Requirement
Find every line below with the word "measured" in it, and copy each one.

Data records
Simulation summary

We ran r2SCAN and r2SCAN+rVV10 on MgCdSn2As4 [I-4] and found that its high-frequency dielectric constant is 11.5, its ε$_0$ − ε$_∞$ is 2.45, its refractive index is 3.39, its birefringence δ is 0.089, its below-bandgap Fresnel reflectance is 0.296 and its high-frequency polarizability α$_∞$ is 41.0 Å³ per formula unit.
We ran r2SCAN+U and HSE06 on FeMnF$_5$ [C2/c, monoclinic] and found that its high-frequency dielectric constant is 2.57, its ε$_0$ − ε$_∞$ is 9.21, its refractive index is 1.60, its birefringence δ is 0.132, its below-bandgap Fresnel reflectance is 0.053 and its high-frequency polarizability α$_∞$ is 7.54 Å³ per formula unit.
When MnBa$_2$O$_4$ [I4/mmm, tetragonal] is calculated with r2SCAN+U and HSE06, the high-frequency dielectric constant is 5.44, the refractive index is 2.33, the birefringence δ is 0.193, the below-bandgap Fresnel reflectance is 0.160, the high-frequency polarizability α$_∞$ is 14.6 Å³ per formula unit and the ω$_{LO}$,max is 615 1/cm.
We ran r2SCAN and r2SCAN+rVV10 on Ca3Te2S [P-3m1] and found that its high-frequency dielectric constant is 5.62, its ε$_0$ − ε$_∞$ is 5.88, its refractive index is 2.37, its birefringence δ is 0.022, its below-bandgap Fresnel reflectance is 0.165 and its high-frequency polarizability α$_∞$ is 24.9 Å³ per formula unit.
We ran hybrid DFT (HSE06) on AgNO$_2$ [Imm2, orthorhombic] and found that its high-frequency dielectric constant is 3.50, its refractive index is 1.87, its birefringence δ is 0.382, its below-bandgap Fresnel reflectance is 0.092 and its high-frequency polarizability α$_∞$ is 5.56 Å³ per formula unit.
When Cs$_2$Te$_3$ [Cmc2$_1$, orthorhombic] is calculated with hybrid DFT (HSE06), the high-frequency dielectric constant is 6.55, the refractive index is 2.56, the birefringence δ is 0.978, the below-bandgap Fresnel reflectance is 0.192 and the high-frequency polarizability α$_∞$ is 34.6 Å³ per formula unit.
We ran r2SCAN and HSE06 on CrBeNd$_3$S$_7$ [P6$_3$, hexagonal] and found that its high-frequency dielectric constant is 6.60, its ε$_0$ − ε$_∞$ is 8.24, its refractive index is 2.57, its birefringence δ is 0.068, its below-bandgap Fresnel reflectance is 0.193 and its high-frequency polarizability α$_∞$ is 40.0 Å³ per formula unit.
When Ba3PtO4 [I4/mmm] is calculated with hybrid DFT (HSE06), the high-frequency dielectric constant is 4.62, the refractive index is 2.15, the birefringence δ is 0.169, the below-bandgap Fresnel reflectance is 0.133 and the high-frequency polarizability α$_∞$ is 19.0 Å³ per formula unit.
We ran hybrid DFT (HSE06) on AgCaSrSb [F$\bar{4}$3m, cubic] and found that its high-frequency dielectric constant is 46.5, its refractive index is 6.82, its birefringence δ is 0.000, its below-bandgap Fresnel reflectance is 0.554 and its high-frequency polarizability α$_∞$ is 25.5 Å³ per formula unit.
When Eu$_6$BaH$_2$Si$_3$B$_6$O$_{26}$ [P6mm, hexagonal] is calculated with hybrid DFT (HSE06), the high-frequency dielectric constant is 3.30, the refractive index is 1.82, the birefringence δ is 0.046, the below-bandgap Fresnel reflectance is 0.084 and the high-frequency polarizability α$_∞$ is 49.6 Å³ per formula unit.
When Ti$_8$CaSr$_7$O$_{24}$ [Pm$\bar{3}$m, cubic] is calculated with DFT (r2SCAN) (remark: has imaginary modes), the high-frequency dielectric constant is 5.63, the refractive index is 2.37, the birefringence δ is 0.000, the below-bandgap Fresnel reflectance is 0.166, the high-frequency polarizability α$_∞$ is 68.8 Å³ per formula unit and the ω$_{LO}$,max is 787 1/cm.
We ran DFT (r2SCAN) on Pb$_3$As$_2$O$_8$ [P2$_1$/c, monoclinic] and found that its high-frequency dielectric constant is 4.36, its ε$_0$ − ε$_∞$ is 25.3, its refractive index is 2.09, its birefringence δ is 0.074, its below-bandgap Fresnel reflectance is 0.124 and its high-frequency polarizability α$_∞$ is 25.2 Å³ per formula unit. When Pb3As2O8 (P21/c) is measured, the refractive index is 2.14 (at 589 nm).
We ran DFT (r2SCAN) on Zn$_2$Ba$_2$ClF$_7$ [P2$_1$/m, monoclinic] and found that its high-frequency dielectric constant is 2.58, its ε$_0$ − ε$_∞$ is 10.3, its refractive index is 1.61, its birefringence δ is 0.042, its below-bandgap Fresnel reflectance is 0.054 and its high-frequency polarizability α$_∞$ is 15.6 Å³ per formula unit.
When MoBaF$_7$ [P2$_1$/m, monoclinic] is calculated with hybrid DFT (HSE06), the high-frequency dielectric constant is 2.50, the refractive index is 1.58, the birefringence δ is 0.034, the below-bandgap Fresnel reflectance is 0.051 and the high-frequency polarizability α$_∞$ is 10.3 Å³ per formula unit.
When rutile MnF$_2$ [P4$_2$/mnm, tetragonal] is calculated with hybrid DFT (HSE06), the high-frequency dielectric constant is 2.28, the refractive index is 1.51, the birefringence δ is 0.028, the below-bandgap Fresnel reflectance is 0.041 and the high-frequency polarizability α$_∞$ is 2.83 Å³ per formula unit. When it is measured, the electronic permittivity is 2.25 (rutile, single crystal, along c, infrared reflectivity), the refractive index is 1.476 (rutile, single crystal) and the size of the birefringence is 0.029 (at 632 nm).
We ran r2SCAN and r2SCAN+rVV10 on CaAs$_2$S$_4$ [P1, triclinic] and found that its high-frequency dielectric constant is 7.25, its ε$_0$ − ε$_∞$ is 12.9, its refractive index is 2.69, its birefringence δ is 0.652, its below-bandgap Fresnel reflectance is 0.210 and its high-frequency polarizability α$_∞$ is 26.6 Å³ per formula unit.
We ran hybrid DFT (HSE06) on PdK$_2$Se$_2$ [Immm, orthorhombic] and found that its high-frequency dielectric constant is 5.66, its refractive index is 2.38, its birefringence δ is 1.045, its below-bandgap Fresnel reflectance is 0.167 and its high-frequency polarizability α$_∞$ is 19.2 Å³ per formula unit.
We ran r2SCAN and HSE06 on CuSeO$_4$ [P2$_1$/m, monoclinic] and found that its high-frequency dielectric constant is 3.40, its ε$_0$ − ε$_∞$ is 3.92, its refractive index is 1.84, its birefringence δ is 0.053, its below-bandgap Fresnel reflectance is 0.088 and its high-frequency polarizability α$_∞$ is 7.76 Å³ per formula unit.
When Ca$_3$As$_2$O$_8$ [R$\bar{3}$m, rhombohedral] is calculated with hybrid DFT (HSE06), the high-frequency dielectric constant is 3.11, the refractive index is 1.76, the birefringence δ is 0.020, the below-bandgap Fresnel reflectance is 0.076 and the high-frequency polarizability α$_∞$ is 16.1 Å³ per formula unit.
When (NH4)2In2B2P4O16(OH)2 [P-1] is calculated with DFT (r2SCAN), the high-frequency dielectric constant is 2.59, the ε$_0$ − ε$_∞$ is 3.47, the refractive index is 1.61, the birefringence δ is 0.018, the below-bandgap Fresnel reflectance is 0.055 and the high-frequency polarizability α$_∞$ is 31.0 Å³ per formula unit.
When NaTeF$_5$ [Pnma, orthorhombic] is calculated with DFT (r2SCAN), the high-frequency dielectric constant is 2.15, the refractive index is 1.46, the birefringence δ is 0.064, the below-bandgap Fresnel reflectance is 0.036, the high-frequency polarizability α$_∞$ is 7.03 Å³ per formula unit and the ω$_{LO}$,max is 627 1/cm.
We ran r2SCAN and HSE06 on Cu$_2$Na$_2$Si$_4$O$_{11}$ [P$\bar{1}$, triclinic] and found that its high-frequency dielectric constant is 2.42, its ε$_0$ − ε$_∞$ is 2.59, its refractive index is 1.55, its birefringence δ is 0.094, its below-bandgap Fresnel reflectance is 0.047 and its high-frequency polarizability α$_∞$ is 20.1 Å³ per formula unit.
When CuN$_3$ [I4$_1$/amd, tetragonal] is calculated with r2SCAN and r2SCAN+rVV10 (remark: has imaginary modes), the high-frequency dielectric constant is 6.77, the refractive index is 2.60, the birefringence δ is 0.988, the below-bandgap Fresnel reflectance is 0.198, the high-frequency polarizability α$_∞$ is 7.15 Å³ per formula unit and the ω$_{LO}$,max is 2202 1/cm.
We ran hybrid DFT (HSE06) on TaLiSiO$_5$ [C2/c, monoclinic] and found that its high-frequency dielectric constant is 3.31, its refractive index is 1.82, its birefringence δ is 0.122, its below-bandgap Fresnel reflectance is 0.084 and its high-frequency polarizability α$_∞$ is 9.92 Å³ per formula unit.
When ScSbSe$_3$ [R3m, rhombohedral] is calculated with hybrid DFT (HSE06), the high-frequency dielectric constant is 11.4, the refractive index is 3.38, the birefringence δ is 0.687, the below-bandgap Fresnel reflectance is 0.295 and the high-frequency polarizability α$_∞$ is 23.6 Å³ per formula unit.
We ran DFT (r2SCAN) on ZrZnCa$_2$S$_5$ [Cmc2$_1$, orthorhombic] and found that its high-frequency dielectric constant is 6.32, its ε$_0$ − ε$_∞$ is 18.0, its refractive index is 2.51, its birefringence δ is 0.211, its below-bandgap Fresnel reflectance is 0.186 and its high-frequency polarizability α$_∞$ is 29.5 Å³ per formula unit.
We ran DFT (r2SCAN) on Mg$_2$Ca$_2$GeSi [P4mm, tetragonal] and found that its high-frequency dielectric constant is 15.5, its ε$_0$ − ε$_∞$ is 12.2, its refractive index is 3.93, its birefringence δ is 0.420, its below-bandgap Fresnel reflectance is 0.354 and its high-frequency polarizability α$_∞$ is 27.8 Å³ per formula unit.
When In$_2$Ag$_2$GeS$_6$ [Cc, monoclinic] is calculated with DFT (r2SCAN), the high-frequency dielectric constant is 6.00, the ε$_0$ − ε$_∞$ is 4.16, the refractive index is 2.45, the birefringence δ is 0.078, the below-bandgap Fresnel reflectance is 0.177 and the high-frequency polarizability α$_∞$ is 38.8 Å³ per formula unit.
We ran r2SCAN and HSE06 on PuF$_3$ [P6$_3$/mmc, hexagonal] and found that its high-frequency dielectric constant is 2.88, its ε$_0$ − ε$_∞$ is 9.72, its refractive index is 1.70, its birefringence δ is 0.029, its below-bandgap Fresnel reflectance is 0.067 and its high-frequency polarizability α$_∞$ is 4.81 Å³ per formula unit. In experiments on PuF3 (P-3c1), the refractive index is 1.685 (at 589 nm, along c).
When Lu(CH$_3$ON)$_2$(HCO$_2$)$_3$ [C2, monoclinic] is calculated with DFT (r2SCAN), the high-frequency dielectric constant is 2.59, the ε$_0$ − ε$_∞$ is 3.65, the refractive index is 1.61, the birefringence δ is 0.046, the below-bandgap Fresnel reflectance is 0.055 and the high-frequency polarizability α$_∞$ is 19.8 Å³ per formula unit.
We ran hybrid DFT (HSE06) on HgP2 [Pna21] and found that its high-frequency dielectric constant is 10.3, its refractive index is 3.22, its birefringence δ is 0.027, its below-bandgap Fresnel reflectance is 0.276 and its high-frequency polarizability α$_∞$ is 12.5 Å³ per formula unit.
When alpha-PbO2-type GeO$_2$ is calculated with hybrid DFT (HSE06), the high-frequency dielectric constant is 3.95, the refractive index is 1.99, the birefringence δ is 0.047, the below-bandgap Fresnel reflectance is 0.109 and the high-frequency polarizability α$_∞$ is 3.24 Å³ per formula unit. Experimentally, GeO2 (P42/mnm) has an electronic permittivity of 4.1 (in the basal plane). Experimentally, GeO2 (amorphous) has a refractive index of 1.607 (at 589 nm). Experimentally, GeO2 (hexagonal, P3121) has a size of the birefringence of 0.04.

Response to the task
We ran DFT (r2SCAN) on Pb$_3$As$_2$O$_8$ [P2$_1$/c, monoclinic] and found that its high-frequency dielectric constant is 4.36, its ε$_0$ − ε$_∞$ is 25.3, its refractive index is 2.09, its birefringence δ is 0.074, its below-bandgap Fresnel reflectance is 0.124 and its high-frequency polarizability α$_∞$ is 25.2 Å³ per formula unit. When Pb3As2O8 (P21/c) is measured, the refractive index is 2.14 (at 589 nm).
When rutile MnF$_2$ [P4$_2$/mnm, tetragonal] is calculated with hybrid DFT (HSE06), the high-frequency dielectric constant is 2.28, the refractive index is 1.51, the birefringence δ is 0.028, the below-bandgap Fresnel reflectance is 0.041 and the high-frequency polarizability α$_∞$ is 2.83 Å³ per formula unit. When it is measured, the electronic permittivity is 2.25 (rutile, single crystal, along c, infrared reflectivity), the refractive index is 1.476 (rutile, single crystal) and the size of the birefringence is 0.029 (at 632 nm).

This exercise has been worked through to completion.